About

Anna Sims Bartel, PhD

My dissertation director once said to my father-in-law: “You know what Anna’s problem is? She’s part academic, part administrator, and part activist.”

Dad said “Yep. But why is that a problem?”

I’ve spent my whole career, even my whole life, following my nose. Like moths, described by the entomologist in Barbara Kingsolver’s novel Prodigal Summer, I don’t focus on a goal in the distance and travel a straight line towards it; I am always microsampling my environment for concentrations of the things I need. I fly toward them: community, integrity, public purpose, creativity, generosity, generativity, beauty…

This means I can look, er, nontraditional. I started Princeton at 16 and earned two more degrees from Cornell University. I’ve never held a job that existed before me. I’ve worked at four different higher education institutions in three different states, but always working toward the same goal: helping higher education be more useful in the world, by nurturing the spirits and practices of the scholars who make it so. How do I do that?
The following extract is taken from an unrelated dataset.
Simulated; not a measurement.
{"material": "amorphous SiO₂/largely crystalline HfO₂ with an oxide layer of 75% La and 25% Ga", "family": "dipole layers between amorphous silica and largely crystalline hafnia", "design": {"dopant": "La", "codopant": "Ga", "share": 25}, "added_cations_1e14_per_cm2": {"Ga": 1.81, "La": 5.44}, "method": "Learned potentials made this structure. NEP89 quenched the two films, and PET-MAD relaxed them, and then, with every mass set to 25 u, melted the middle of the stack at 5000 K, held it at 3200 K for 4.5 ps, cooled it to 1400 K in 9 ps and then to 100 K, and relaxed it. r²SCAN at 500 eV (PAW, Γ point, dipole correction) then relaxed it for up to 12 steps, towards 0.12 eV/Å. Atoms tagged 0 stayed where the potentials put them, and those tagged 2 moved as one body. The undoped stacks' and crystalline oxides' values were calculated beforehand in the DFT code, with the same PAW files. A threshold shift is the vacuum step of a blank, which is the same stack with a layer of HfO₂, less this stack's.", "check_against_measurements": "This method missed its check: for six elements, differences between mean shifts were 0.32 V off, where 0.25 was allowed and predicting no change gives 0.44. That supports a large change's direction, and not its size. The other quantities are unchecked. No measured shift was compared for Ga.", "limits": "There is no silicon channel, gate metal or fixed charge, and the layer was put at the interface by hand. The potentials have no explicit long-range electrostatics. PET-MAD's energies favour large dipoles more than r²SCAN's do, so it probably exaggerates differences between layers. The slab's free faces can set its gap. The melt's height is fixed by an assumed volume for each oxide, which the added thickness mostly repeats.", "note": "This is one small glass. Its step scatters from glass to glass by 0.6 to 1.2 V, depending on the layer, so only the mean of many is a prediction. A state's shares are as the DFT code divides it among the atoms, and another division would give other shares.", "zero_of_the_shifts": "The blank only adds HfO₂ to HfO₂, which should shift nothing, yet its vacuum step lies 0.26 ± 0.05 V from that of the stack with no layer, for an unknown cause. So the zero of these shifts is unsure by about that much, and those from the blank were mostly more negative than the measured ones.", "threshold_shift_of_all_cells_V": {"mean": -0.557, "standard_error": 0.062, "cells": 128, "mean_from_the_stack_with_no_layer": -0.292}, "r2SCAN": {"vacuum_step_hafnia_less_silica_eV": -0.763, "slab_gap_eV": 4.239, "highest_filled_state_shares": {"O": 0.93, "Si": 0.0, "Hf": 0.02, "La": 0.04, "Ga": 0.0}, "lowest_empty_state_shares": {"O": 0.49, "Si": 0.02, "Hf": 0.08, "La": 0.37, "Ga": 0.04}, "threshold_shift_V": -0.626, "largest_force_left_eV_per_angstrom": 0.064, "dopants": {"Ga": {"effective_coordination_number": 3.99, "oxygen_bond_angstrom": 1.846, "share_of_its_oxygens_on_Si": 0.43, "share_of_its_oxygens_on_Hf": 0.29}, "La": {"effective_coordination_number": 5.29, "oxygen_bond_angstrom": 2.43, "share_of_its_oxygens_on_Si": 0.22, "share_of_its_oxygens_on_Hf": 0.67}}, "Si_O_Si_bridges": 46, "oxygens_on_one_Si": 5, "O_O_bonds": 0}, "structure_from_the_learned_potentials": {"cell_angstrom": [10.5, 10.5, 29.0], "elements": "O O O Si O O Si Si O O O O O O Si O O Si Si O O O Si O O Si Si Si Si O O O Si Si O O O O O O O O O Si O Si O O O O O O Si Si Si O Si O Si O Si O O Si O Si Si O O O O O O O Hf O O O Hf O O O Hf O O O O Hf Hf Hf O Hf Hf Hf O Hf Hf O Hf O Hf Hf O O O Hf Hf O O O O O Hf O O O Hf O O O Hf Hf O Hf O Hf Hf O O O O O O O O O Hf O O O O O O O O O La Ga O La O Ga O O O La O O O La La O O La", "tags": "00101011101100111000011000001111010101111000110011001100011111110000110021212221121112122211212111211121221221111212221222212111111222112222121211111111111111111111", "positions_angstrom": [[1.993, 1.491, 8.669], [4.124, 2.274, 7.272], [2.136, 9.246, 11.873], [9.264, 4.665, 5.748], [8.656, 8.635, 9.569], [5.684, 2.677, 5.241], [4.717, 9.332, 9.175], [3.66, 3.937, 11.162], [8.293, 0.668, 10.135], [8.797, 4.752, 7.302], [7.122, 8.896, 11.546], [0.92, 5.777, 9.513], [2.145, 7.383, 7.732], [10.11, 0.345, 8.424], [6.544, 5.011, 10.587], [9.712, 8.415, 12.423], [3.488, 3.34, 9.654], [0.971, 0.713, 7.662], [4.201, 2.12, 5.666], [4.209, 0.537, 5.304], [8.827, 8.846, 5.757], [3.667, 2.928, 12.442], [8.757, 10.151, 8.946], [0.707, 1.694, 6.379], [6.186, 9.282, 5.737], [2.077, 8.446, 6.5], [9.853, 7.606, 6.067], [4.667, 9.713, 6.125], [3.774, 3.209, 14.097], [4.487, 10.358, 10.473], [7.592, 4.164, 11.515], [6.614, 4.513, 9.033], [0.854, 7.152, 8.697], [9.095, 3.73, 11.061], [7.365, 2.613, 7.371], [5.045, 4.833, 11.148], [4.688, 10.034, 7.714], [4.454, 8.604, 12.576], [2.809, 8.457, 16.481], [0.705, 8.335, 9.808], [3.644, 8.265, 9.878], [10.065, 7.369, 7.694], [2.804, 2.816, 5.093], [7.881, 3.848, 8.289], [8.573, 0.241, 12.75], [9.301, 0.81, 11.389], [1.689, 9.894, 7.104], [1.978, 3.761, 7.37], [10.181, 4.821, 11.544], [7.148, 6.518, 10.554], [3.549, 8.567, 5.824], [7.71, 10.076, 7.761], [3.644, 9.157, 11.29], [1.021, 5.648, 11.135], [2.926, 2.761, 8.239], [8.186, 3.61, 5.075], [1.425, 3.113, 5.985], [6.088, 8.476, 9.155], [8.265, 9.137, 12.657], [0.108, 10.394, 11.226], [7.252, 8.073, 10.166], [9.608, 2.349, 11.768], [2.878, 4.509, 14.543], [0.612, 8.718, 11.396], [9.304, 6.249, 5.331], [7.235, 2.443, 5.749], [7.643, 9.903, 6.15], [7.726, 0.898, 5.459], [8.966, 3.46, 9.464], [2.4, 4.9, 11.473], [0.268, 4.088, 5.414], [0.856, 7.983, 5.516], [8.32, 4.84, 23.873], [1.323, 0.149, 17.035], [1.776, 3.088, 23.497], [0.888, 6.82, 15.709], [8.318, 1.341, 23.868], [0.304, 10.089, 22.111], [9.691, 8.338, 22.398], [4.269, 1.227, 20.276], [5.346, 3.555, 14.373], [0.302, 3.09, 22.11], [8.003, 10.063, 16.682], [1.996, 9.864, 14.484], [9.259, 4.819, 20.206], [3.027, 10.096, 21.914], [4.129, 8.37, 20.235], [1.777, 10.089, 23.499], [1.777, 6.587, 23.493], [7.027, 6.588, 23.501], [4.313, 3.08, 18.368], [2.787, 3.175, 19.713], [4.443, 8.34, 22.395], [3.042, 10.067, 19.756], [3.071, 8.34, 23.865], [8.226, 10.183, 19.854], [8.708, 6.626, 19.504], [9.2, 8.4, 20.287], [7.024, 3.088, 23.497], [9.794, 7.013, 17.859], [8.385, 3.003, 19.77], [0.843, 8.431, 17.114], [0.628, 1.339, 23.925], [1.756, 8.382, 19.079], [3.071, 4.838, 23.863], [9.69, 1.339, 22.398], [0.362, 1.362, 18.403], [5.88, 8.342, 23.925], [5.553, 3.087, 22.107], [7.266, 8.211, 16.465], [9.591, 1.334, 20.246], [1.654, 2.853, 18.004], [5.597, 1.456, 18.608], [3.029, 6.59, 21.909], [3.875, 6.328, 18.202], [5.555, 6.59, 22.111], [4.438, 1.338, 22.397], [0.63, 4.841, 23.923], [9.841, 9.148, 15.862], [8.278, 10.089, 21.914], [7.026, 10.089, 23.497], [9.689, 4.839, 22.398], [8.321, 8.339, 23.871], [5.432, 4.923, 18.549], [0.63, 8.336, 23.924], [2.778, 6.625, 19.799], [3.227, 0.016, 15.891], [9.396, 2.758, 18.045], [4.995, 6.862, 14.544], [1.733, 1.162, 19.861], [6.83, 6.385, 19.004], [8.277, 6.589, 21.915], [0.305, 6.588, 22.103], [5.879, 4.838, 23.922], [7.049, 1.384, 20.021], [4.074, 10.49, 17.983], [4.442, 4.838, 22.393], [5.877, 1.338, 23.924], [3.024, 3.084, 21.91], [3.07, 1.34, 23.873], [4.248, 4.84, 20.309], [8.275, 3.092, 21.913], [6.773, 9.705, 18.603], [5.557, 10.09, 22.105], [6.619, 1.178, 16.914], [1.109, 7.043, 11.958], [8.9, 6.984, 15.382], [5.639, 8.51, 14.011], [8.628, 0.966, 15.385], [5.205, 8.148, 17.478], [7.505, 8.59, 13.964], [5.855, 5.255, 14.869], [1.76, 4.935, 19.64], [5.744, 5.176, 16.679], [6.85, 3.432, 18.572], [2.578, 7.54, 14.17], [7.711, 5.121, 14.798], [4.943, 9.626, 15.292], [10.413, 3.054, 15.354], [1.413, 4.372, 16.312], [0.182, 0.884, 14.547], [9.371, 10.313, 18.17], [3.236, 1.9, 14.969], [7.907, 3.038, 16.053]]}, "structure_after_r2SCAN": {"cell_angstrom": [10.5, 10.5, 29.0], "elements": "O O O Si O O Si Si O O O O O O Si O O Si Si O O O Si O O Si Si Si Si O O O Si Si O O O O O O O O O Si O Si O O O O O O Si Si Si O Si O Si O Si O O Si O Si Si O O O O O O O Hf O O O Hf O O O Hf O O O O Hf Hf Hf O Hf Hf Hf O Hf Hf O Hf O Hf Hf O O O Hf Hf O O O O O Hf O O O Hf O O O Hf Hf O Hf O Hf Hf O O O O O O O O O Hf O O O O O O O O O La Ga O La O Ga O O O La O O O La La O O La", "tags": "00101011101100111000011000001111010101111000110011001100011111110000110021212221121112122211212111211121221221111212221222212111111222112222121211111111111111111111", "positions_angstrom": [[1.993, 1.491, 8.669], [4.124, 2.274, 7.272], [2.14, 9.263, 11.844], [9.264, 4.665, 5.748], [8.66, 8.629, 9.558], [5.684, 2.677, 5.241], [4.727, 9.334, 9.179], [3.678, 3.938, 11.156], [8.286, 0.663, 10.132], [8.797, 4.752, 7.302], [7.124, 8.899, 11.531], [0.918, 5.775, 9.504], [2.145, 7.383, 7.732], [10.11, 0.345, 8.424], [6.551, 5.018, 10.576], [9.722, 8.411, 12.388], [3.496, 3.338, 9.648], [0.971, 0.713, 7.662], [4.201, 2.12, 5.666], [4.209, 0.537, 5.304], [8.827, 8.846, 5.757], [3.713, 2.928, 12.429], [8.758, 10.15, 8.947], [0.707, 1.694, 6.379], [6.186, 9.282, 5.737], [2.077, 8.446, 6.5], [9.853, 7.606, 6.067], [4.667, 9.713, 6.125], [3.813, 3.176, 14.089], [4.502, 10.362, 10.469], [7.597, 4.164, 11.496], [6.62, 4.53, 9.019], [0.854, 7.152, 8.697], [9.1, 3.726, 11.049], [7.365, 2.613, 7.371], [5.051, 4.85, 11.13], [4.688, 10.034, 7.714], [4.456, 8.604, 12.567], [2.846, 8.405, 16.459], [0.704, 8.341, 9.794], [3.654, 8.268, 9.874], [10.065, 7.369, 7.694], [2.804, 2.816, 5.093], [7.881, 3.848, 8.289], [8.573, 0.221, 12.736], [9.298, 0.803, 11.384], [1.689, 9.894, 7.104], [1.978, 3.761, 7.37], [10.196, 4.81, 11.528], [7.163, 6.519, 10.552], [3.549, 8.567, 5.824], [7.71, 10.076, 7.761], [3.652, 9.165, 11.286], [1.035, 5.642, 11.125], [2.926, 2.761, 8.239], [8.186, 3.61, 5.075], [1.425, 3.113, 5.985], [6.092, 8.472, 9.143], [8.275, 9.118, 12.638], [0.109, 10.396, 11.217], [7.255, 8.072, 10.155], [9.599, 2.343, 11.753], [2.907, 4.474, 14.523], [0.625, 8.719, 11.383], [9.304, 6.249, 5.331], [7.235, 2.443, 5.749], [7.643, 9.903, 6.15], [7.726, 0.898, 5.459], [8.968, 3.453, 9.453], [2.41, 4.893, 11.464], [0.268, 4.088, 5.414], [0.856, 7.983, 5.516], [8.374, 4.809, 23.85], [1.367, 0.107, 17.015], [1.83, 3.056, 23.474], [0.908, 6.767, 15.698], [8.372, 1.31, 23.845], [0.358, 10.058, 22.088], [9.745, 8.307, 22.375], [4.33, 1.191, 20.25], [5.376, 3.518, 14.4], [0.356, 3.059, 22.086], [8.041, 10.019, 16.671], [2.036, 9.803, 14.476], [9.307, 4.788, 20.181], [3.081, 10.064, 21.89], [4.182, 8.335, 20.204], [1.83, 10.057, 23.476], [1.831, 6.556, 23.47], [7.081, 6.557, 23.478], [4.365, 3.052, 18.337], [2.849, 3.14, 19.692], [4.496, 8.309, 22.372], [3.093, 10.03, 19.736], [3.125, 8.309, 23.842], [8.29, 10.153, 19.83], [8.742, 6.593, 19.512], [9.259, 8.371, 20.267], [7.077, 3.056, 23.474], [9.816, 6.979, 17.852], [8.439, 2.974, 19.737], [0.883, 8.384, 17.097], [0.682, 1.308, 23.902], [1.807, 8.35, 19.058], [3.125, 4.806, 23.84], [9.744, 1.307, 22.374], [0.421, 1.33, 18.384], [5.933, 8.311, 23.902], [5.606, 3.056, 22.084], [7.283, 8.184, 16.426], [9.655, 1.311, 20.222], [1.704, 2.831, 17.997], [5.652, 1.437, 18.593], [3.083, 6.559, 21.886], [3.915, 6.279, 18.186], [5.609, 6.559, 22.088], [4.492, 1.306, 22.374], [0.684, 4.81, 23.9], [9.874, 9.101, 15.855], [8.332, 10.058, 21.891], [7.08, 10.057, 23.474], [9.742, 4.808, 22.375], [8.375, 8.307, 23.848], [5.489, 4.894, 18.525], [0.684, 8.305, 23.901], [2.83, 6.588, 19.786], [3.267, -0.026, 15.872], [9.444, 2.715, 18.016], [5.038, 6.798, 14.437], [1.79, 1.119, 19.838], [6.866, 6.359, 19.022], [8.331, 6.557, 21.892], [0.359, 6.557, 22.08], [5.932, 4.807, 23.899], [7.115, 1.355, 19.989], [4.117, 10.45, 17.959], [4.496, 4.807, 22.37], [5.93, 1.307, 23.901], [3.078, 3.053, 21.887], [3.123, 1.309, 23.85], [4.307, 4.807, 20.286], [8.328, 3.061, 21.89], [6.843, 9.659, 18.588], [5.611, 10.058, 22.082], [6.662, 1.131, 16.903], [1.122, 7.043, 11.936], [8.925, 6.934, 15.389], [5.669, 8.474, 13.984], [8.632, 0.888, 15.331], [5.242, 8.116, 17.498], [7.535, 8.544, 13.939], [5.905, 5.222, 14.856], [1.815, 4.902, 19.646], [5.814, 5.222, 16.666], [6.9, 3.4, 18.542], [2.634, 7.474, 14.175], [7.758, 5.072, 14.77], [4.962, 9.572, 15.266], [10.444, 2.968, 15.347], [1.425, 4.324, 16.274], [0.202, 0.794, 14.521], [9.427, 10.294, 18.145], [3.278, 1.857, 14.938], [7.965, 2.975, 16.02]]}, "run_times": ["melt and quench of 2 cells with the learned potential PET-MAD, 64 runs (164 atoms): 2,234 to 7,259 s each on 4 vCPUs (AMD EPYC, Intel Xeon).", "r²SCAN relaxation, 128 runs (164 atoms): 120 to 1,363 s each on 16 vCPUs (AMD EPYC, Intel Xeon).", "HSE06 single point, 4 runs (164 atoms): 431 to 812 s each on 16 vCPUs (AMD EPYC, Intel Xeon)."]}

  • By helping people develop a clearer sense of themselves and each other, using participatory and reflective approaches like Liberating Structures, Art of Hosting, deliberative dialogue, appreciative interviews, and a lot more…
  • By working with teams, departments, issue-oriented groups, etc. to build a shared sense of purpose and a common vision, and then to put that into practice…
  • By helping people, groups, institutions understand the kinds of impact their work has, through democratically-engaged assessment.

They say vocation is the thing you can’t not do…for me, that’s helping brilliant, generous people make the most of themselves and their sense of calling, especially in academic contexts.

I am excited to bring my wide range of skills and experiences to support of your important work.